Dryland hydrology in a warmer world: Lessons from the Last Glacial period
Department of Geosciences, University of Arizona, Gould-Simpson Building 126, 1040 E. 4 Street, Tucson, AZ, 85721, USA
2 Lamont-Doherty Earth Observatory of Columbia University 61 Route, 9W/PO Box 1000, Palisades, NY, 10964-8000, USA
It has long been recognized that the tropics were drier and mid-latitude deserts wetter during the Last Glacial Maximum (LGM). Until now there has not been a single, unifying explanation for this pattern. Recently, Held and Soden  suggested that ongoing global warming will cause the Earth's drylands to become progressively drier and its tropics to become progressively wetter.
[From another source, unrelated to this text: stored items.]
Simulation summary

r2SCAN ΔSCF predicts that a vacancy of O next to interstitial H in alpha-quartz SiO2 (space group P3221) (charge -1, atom: Si with 1 H at 1.53 Å, 3 O at 1.69 to 1.77 Å and 1 Si at 2.43 Å, 1.2 Å from the defect) (remark: such values missed their lab check; the frozen core may make Si's shifts 10 to 20% too large) has a core-level Si 2p binding-energy shift (relative to the perfect crystal) of -2.72 eV, an initial-state part of the Si 2p shift (relative to the perfect crystal) of -2.01 eV and a final-state (screening) part of the Si 2p shift (relative to the perfect crystal) of -0.71 eV. r2SCAN predicts that L12 Ni$_{3}$Ge (space group Pm-3m, #221) (r2SCAN-relaxed structure) has a mean Fermi velocity of 1.87 ×10⁵ m/s. harmonic transition-state theory on rev-vdW-DF2 predicts that dissociation of adsorbed cyclo[C(CH(CH$_{3}$)$_{2}$)CH$_{2}$CH$_{2}$CH(CH$_{3}$)CH$_{2}$CH$_{2}$] into cyclo[C(CH(CH$_{3}$)$_{2}$)CH$_{2}$CH$_{2}$CH(CH$_{3}$)CH$_{2}$CH]* and H* on Ru(10-15) (remark: this method missed its lab check on barriers) has a log10 of the forward rate constant in s⁻¹ (200 °C) of 13.0, a log10 of the forward rate constant in s⁻¹ (300 °C) of 13.1, a log10 of the forward rate constant in s⁻¹ (400 °C) of 13.1 and a log10 of the backward rate constant in s⁻¹ (300 °C, per site at unit coverages) of 5.6. HSE06 on r2SCAN geometries gives an O atom (bonded to 3 In and 1 Ga; 2.73 Å from the defect) at interstitial H (charge +1; as a hydroxyl; nearest metals In at 2.6 Å, In at 2.6 Å, Zn at 2.8 Å, Ga at 3.0 Å and Ga at 3.0 Å) in amorphous InGaZnO4 of low density (5.53 g/cm³) (remark: such values missed their lab check; a learned potential made the glass) a quadrupole coupling C_Q of ¹⁷O of -2.44 MHz. HSE06-D3(BJ)//r2SCAN+rVV10 with a ωB97M-V cluster correction gives the etch step (*Si)SiF3 + H2O(g) → *SiH + SiF3(OH)(g) (H2O breaking the last Si-Si back bond; once the site has reacted with 2 HF) on H-terminated Si(110) (one H per surface Si atom) (simulation box with 1.25 nm² in-plane area) (remark: r2SCAN+rVV10 missed its lab check on barriers; may include the relief of strain in an etched pit) a reverse barrier (from the adsorbed products) of 3.59 eV. LDA on r2SCAN geometries predicts that slip by [001] on (110) in Nb (space group Im-3m, #229) (remark: not checked against measurements) has a unstable stacking fault energy (relaxed only along the normal) of 1479 mJ/m². HSE06 on r2SCAN+rVV10 geometries gives the P21/c monoclinic phase of Hf$_{0.5}$Zr$_{0.5}$O$_{2}$ with Ti dopants occupying 12.5% of cation sites (Hf$_{14}$Zr$_{14}$Ti$_{4}$O$_{64}$ SQS supercell, one configuration, matched to the polar phase's (001) plane at +2% biaxial strain, own lowest-energy orientation) (remark: not checked against measurements) a theoretical band gap (counting any defect levels) of 4.6 eV. binary-encounter-Bethe (BEB) theory on Hartree-Fock orbitals with an ωB97M-V threshold predicts that gaseous LaI3 (name: lanthanum triiodide) (remark: not checked against measurements; Hartree-Fock's electronic state may differ from DFT's) has a total electron-impact ionization cross section at 70 eV of 20.2 Å², a total electron-impact ionization cross section at 100 eV of 18.4 Å², a total electron-impact ionization cross section at 200 eV of 13.3 Å², a total electron-impact ionization cross section at 500 eV of 7.32 Å² and a total electron-impact ionization cross section at 1000 eV of 4.31 Å². optB88-vdW//rev-vdW-DF2 predicts that Nb$_{2}$B$_{3}$ (space group Cmcm, #63) (remark: not checked against measurements) has a harmonic free energy of formation at 200 °C of -0.722 eV/atom, a harmonic free energy of formation at 300 °C of -0.719 eV/atom and a harmonic free energy of formation at 400 °C of -0.716 eV/atom. transition-state theory on RPBE with r2SCAN+rVV10's prefactor gives a single S adatom on Mo(110) (remark: the same calculation in r2SCAN+rVV10 missed its lab check on barriers) a rate per path of hopping in the easiest direction (25 °C) of 170 s⁻¹, a rate per path of hopping in the easiest direction (100 °C) of 18000 s⁻¹, a rate per path of hopping in the easiest direction (250 °C) of 3.7e+06 s⁻¹ and a rate per path of hopping in the easiest direction (400 °C) of 7e+07 s⁻¹. r2SCAN+rVV10 gives a 6-atom In cluster on monolayer WSe2 (lowest flat-lying form) a shortest In-In distance within the cluster of 2.96 Å, a shortest distance to a surface Se atom of 2.84 Å, a net Bader charge on the cluster of 0.59 e, a net Hirshfeld spin moment on the cluster of 0.0 μB and an adhesion energy against the free cluster frozen in this shape (positive if bound) of 2.19 eV. transition-state theory on optB88-vdW//r2SCAN+rVV10 (no better than guessing on published processes) predicts that the initial uptake of WF6 after the inhibitor acetylacetone (enol) (100 Pa; a full layer wherever it stays) on bare (100) face of TiN vs. amorphous SiO$_{2}$ with 4.1 OH per nm² (10 Pa precursor partial pressure) (remark: r2SCAN+rVV10 missed its lab check on sticking probabilities; first steps on ideal surfaces, not a film's selectivity; one patch of a glass that a learned potential made; the limits are for a further step that takes 1 s or no time; the slab has a lower form; this approach missed its lab check on selectivity; uptake on TiN(100) may be too high) has a lower limit of log10 of the uptake rate on TiN(100) over that on SiO2 (550 °C) of -7.8 and a upper limit of log10 of the uptake rate on TiN(100) over that on SiO2 (550 °C) of -6.2.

rev-vdW-DF2 gives TaNbW2C3 [R3m] a mean density of states in a window of roughly ±0.4 eV centred on EF of 0.447 states/eV per atom.

DFT (PBEsol) gives a neutral Al interstitial in TiAl [P3m1] (40-atom cell) a mean density of states in a window of roughly ±0.4 eV centred on EF of 0.827 states/eV per atom.

HSE06 hybrid DFT gives Ag9AuSn4 [P1] (mid pair) a mean density of states in a window of roughly ±0.4 eV centred on EF of 0.263 states/eV per atom.

r2SCAN meta-GGA gives germanium incorporated on the copper sublattice (site 1 of 2) in luzonite Cu3AsS4 (sublattice concentration 1/12) a mean density of states in a window of roughly ±0.4 eV centred on EF of 0.284 states/eV per atom.

optB86b-vdW predicts that TiW2Al5 [P4/mmm] has a mean density of states in a window of roughly ±0.4 eV centred on EF of 0.631 states/eV per atom.

r2SCAN+SOC predicts that a neutral selenium antisite on the molybdenum site (next to 6 Se) in Ta2Mo2Se7Te [Pm] (supercell of 24 atoms) has a mean density of states in a window of roughly ±0.4 eV centred on EF of 0.455 states/eV per atom.

BLYP predicts that double perovskite Sr2InReO6 has a mean density of states in a window of roughly ±0.4 eV centred on EF of 0.343 states/eV per atom, a near-EF spin polarization of 89.87 % and a maximum site-projected spin moment of 1.320 Bohr magnetons.

vdW-DF2 predicts that VRuPtNi [Pmmm] has a mean density of states in a window of roughly ±0.4 eV centred on EF of 1.019 states/eV per atom.

r2SCAN meta-GGA predicts that sulfur incorporated on the tellurium sublattice (next to 4 Ba and 2 La) in BaLaTe2 [P4/mmm] (sublattice concentration 1/16) has a mean density of states in a window of roughly ±0.4 eV centred on EF of 0.536 states/eV per atom.

r2SCAN meta-GGA predicts that neutral interstitial helium in ZrIn6 [Fm-3m] (supercell of 28 atoms) has a mean density of states in a window of roughly ±0.4 eV centred on EF of 0.495 states/eV per atom.

r2SCAN+SOC gives a neutral tantalum-site vacancy in Ta4AlGe [I422] (supercell of 24 atoms) a mean density of states in a window of roughly ±0.4 eV centred on EF of 0.535 states/eV per atom.

mBEEF predicts that MgLaYAl [F-43m] has a mean density of states in a window of roughly ±0.4 eV centred on EF of 0.582 states/eV per atom.

r2SCAN meta-GGA gives bromine incorporated on the selenium sublattice (site 1 of 3) in TaW3S2Se6 [Pmm2] (sublattice concentration 1/12) a mean density of states in a window of roughly ±0.4 eV centred on EF of 0.243 states/eV per atom.

DFT (PBEsol) predicts that yttrium incorporated on the strontium sublattice in Sr2PtNSb [P4/mmm] (sublattice concentration 1/12) has a mean density of states in a window of roughly ±0.4 eV centred on EF of 0.348 states/eV per atom.

r2SCAN meta-GGA predicts that molybdenum incorporated on the tantalum sublattice in Ta2RhC [R-3m] (sublattice concentration 1/14) has a mean density of states in a window of roughly ±0.4 eV centred on EF of 0.519 states/eV per atom.

DFT (PBEsol) predicts that neutral interstitial carbon in Nb2Mo4IrAl [Pm] (supercell of 32 atoms) has a mean density of states in a window of roughly ±0.4 eV centred on EF of 0.846 states/eV per atom.

DFT (PBEsol) gives zinc incorporated on the indium sublattice in Au3Ag7In2 [P2/m] (sublattice concentration 1/4) a mean density of states in a window of roughly ±0.4 eV centred on EF of 0.307 states/eV per atom.

optPBE-vdW predicts that WCo5PtAl [Amm2] has a mean density of states in a window of roughly ±0.4 eV centred on EF of 1.142 states/eV per atom, a near-EF spin polarization of -31.18 % and a maximum site-projected spin moment of 1.108 Bohr magnetons.

DFT-LDA gives ScMnFe4 [F-43m] a mean density of states in a window of roughly ±0.4 eV centred on EF of 1.287 states/eV per atom, a near-EF spin polarization of 24.46 % and a maximum site-projected spin moment of 2.818 Bohr magnetons.

BEEF-vdW predicts that Hg substituting for Al (4-fold site) in Ba4CaInAl5 [P-6m2] (1 in 20) has a mean density of states in a window of roughly ±0.4 eV centred on EF of 0.648 states/eV per atom.

HSE06 hybrid DFT gives TaNbRu [Fmm2] (remark: doubtful: the average over energy may be far from the value at the Fermi level itself, and can even change the other way) a mean density of states in a window of roughly ±0.4 eV centred on EF of 0.617 states/eV per atom.

HSE06 hybrid DFT gives PtAu3In2 [C2/m] a mean density of states in a window of roughly ±0.4 eV centred on EF of 0.266 states/eV per atom.

r2SCAN meta-GGA predicts that a neutral copper-site vacancy (next to 4 Cu, 4 Pd and 4 Pt) in Pt2PdCu3 [P4/mmm] (supercell of 54 atoms) has a mean density of states in a window of roughly ±0.4 eV centred on EF of 0.995 states/eV per atom.

GFN1-xTB (tight binding) predicts that a neutral selenium-site vacancy (site 4 of 4) in NbWS2Se2 [P3m1] (supercell of 48 atoms) has a mean density of states in a window of roughly ±0.4 eV centred on EF of 0.579 states/eV per atom.

HISS gives gold incorporated on the silver sublattice (next to 8 Ag and 4 Cu) in Ag4Cu [I4/mmm] (sublattice concentration 1/20) a mean density of states in a window of roughly ±0.4 eV centred on EF of 0.218 states/eV per atom.

HSE06 hybrid DFT predicts that NbW3Ni4Ge4 [Pm] has a mean density of states in a window of roughly ±0.4 eV centred on EF of 0.296 states/eV per atom.

DFT (PBEsol) predicts that a neutral strontium-site vacancy (15-fold site) in Sr3PtSn3 [P-1] (supercell of 28 atoms) has a mean density of states in a window of roughly ±0.4 eV centred on EF of 0.491 states/eV per atom.

r2SCAN meta-GGA gives zirconium incorporated on the cobalt sublattice in D019 MoCo3 (sublattice concentration 1/18) (remark: doubtful) a mean density of states in a window of roughly ±0.4 eV centred on EF of 0.819 states/eV per atom, a near-EF spin polarization of -0.41 %, a total spin magnetic moment of the cell of 10.57 Bohr magnetons and a maximum site-projected spin moment of 1.215 Bohr magnetons.

HSE06 hybrid DFT gives La3SnO [R-3m] a mean density of states in a window of roughly ±0.4 eV centred on EF of 0.740 states/eV per atom.

vdW-DF-C09 predicts that Zr5Sb3S [P-31m] has a mean density of states in a window of roughly ±0.4 eV centred on EF of 0.555 states/eV per atom.

HISS predicts that a neutral Ga-on-Y antisite in Y2PtCu4Ga3 [P-4m2] (30-atom cell) has a mean density of states in a window of roughly ±0.4 eV centred on EF of 0.363 states/eV per atom.

r2SCAN+D3(BJ)+SOC gives Mo5Ag2 [I4/mmm] a mean density of states in a window of roughly ±0.4 eV centred on EF of 0.784 states/eV per atom.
Computed values

With DFT (LDA), we obtain for As3Ge2Hg2P [P1] (remark: doubtful: it includes the strain energy of another functional's geometry) an energy relative to the C2 order with 50% unlike pairs of 1.568 meV/atom.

Simulation summary

formula & symmetry & theory & remark & result \\
\hline
VMn$_2$Co$_5$ & I4/mmm & r2SCAN + SOC & - & magnetocrystalline anisotropy constant -0.39 MJ/m³; magnetic anisotropy energy (MAE) -0.033 meV per magnetic atom; μ₀M_spin 1.87 T \\
NaCu2RuCl8 & P-1 & r2SCAN+rVV10 & - & average volume per atom 22 Å^3/atom \\
TbY3S6 & P21/m & HSE06 hybrid DFT & 4f levels left out & calculated direct band gap 1.95 eV \\
Rb$_3$DyBi$_2$Te$_6$ & C2/m & r2SCAN+rVV10 & - & CBM effective mass 0.45 m_0 \\
CuAt$_2$O$_6$ & P2$_1$ & r2SCAN+U & - & principal component of the electric field gradient at the copper site -18.4 ×10²¹ V/m²; η$_Q$(Cu) 0.07; absolute value of the nuclear quadrupole coupling constant of copper 97.7 MHz; highest ν$_{NQR}$(Cu) 48.9 MHz \\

Because no suitable ``warm world'' analogue is available in the paleoclimate record, the best available test of Held and Soden's proposal is to look at records from the last glacial period in which drylands should have been wetter and the tropics drier. Our survey of the recent paleolake literature confirms that closed basin lakes located in the poleward limits (∼40°) of the drylands in both hemispheres were far larger during the Last Glacial Maximum and parts of the tropics appear to have been less wet. While these observations are consistent with Held's prediction, evidence from the sub-tropical drylands (15 to 25°) is more complex. As with high-latitude drylands, lakes in subtropical drylands of South America and probably the Kalahari Desert were larger than present during the LGM. By contrast, lakes in the sub-tropical Sahara and Arabian Deserts of the northern hemisphere were largest in the early Holocene, but also apparently larger than today in the early LGM. What paleolake records show are that 1) a strong hemispheric symmetry in lake response occurred during the LGM, 2) a difference in response occurred during the latest-glacial, and 3) lake expansions occurred in response to shifts in the thermal equator related to Heinrich Events and insolation variation as well as to colder temperatures.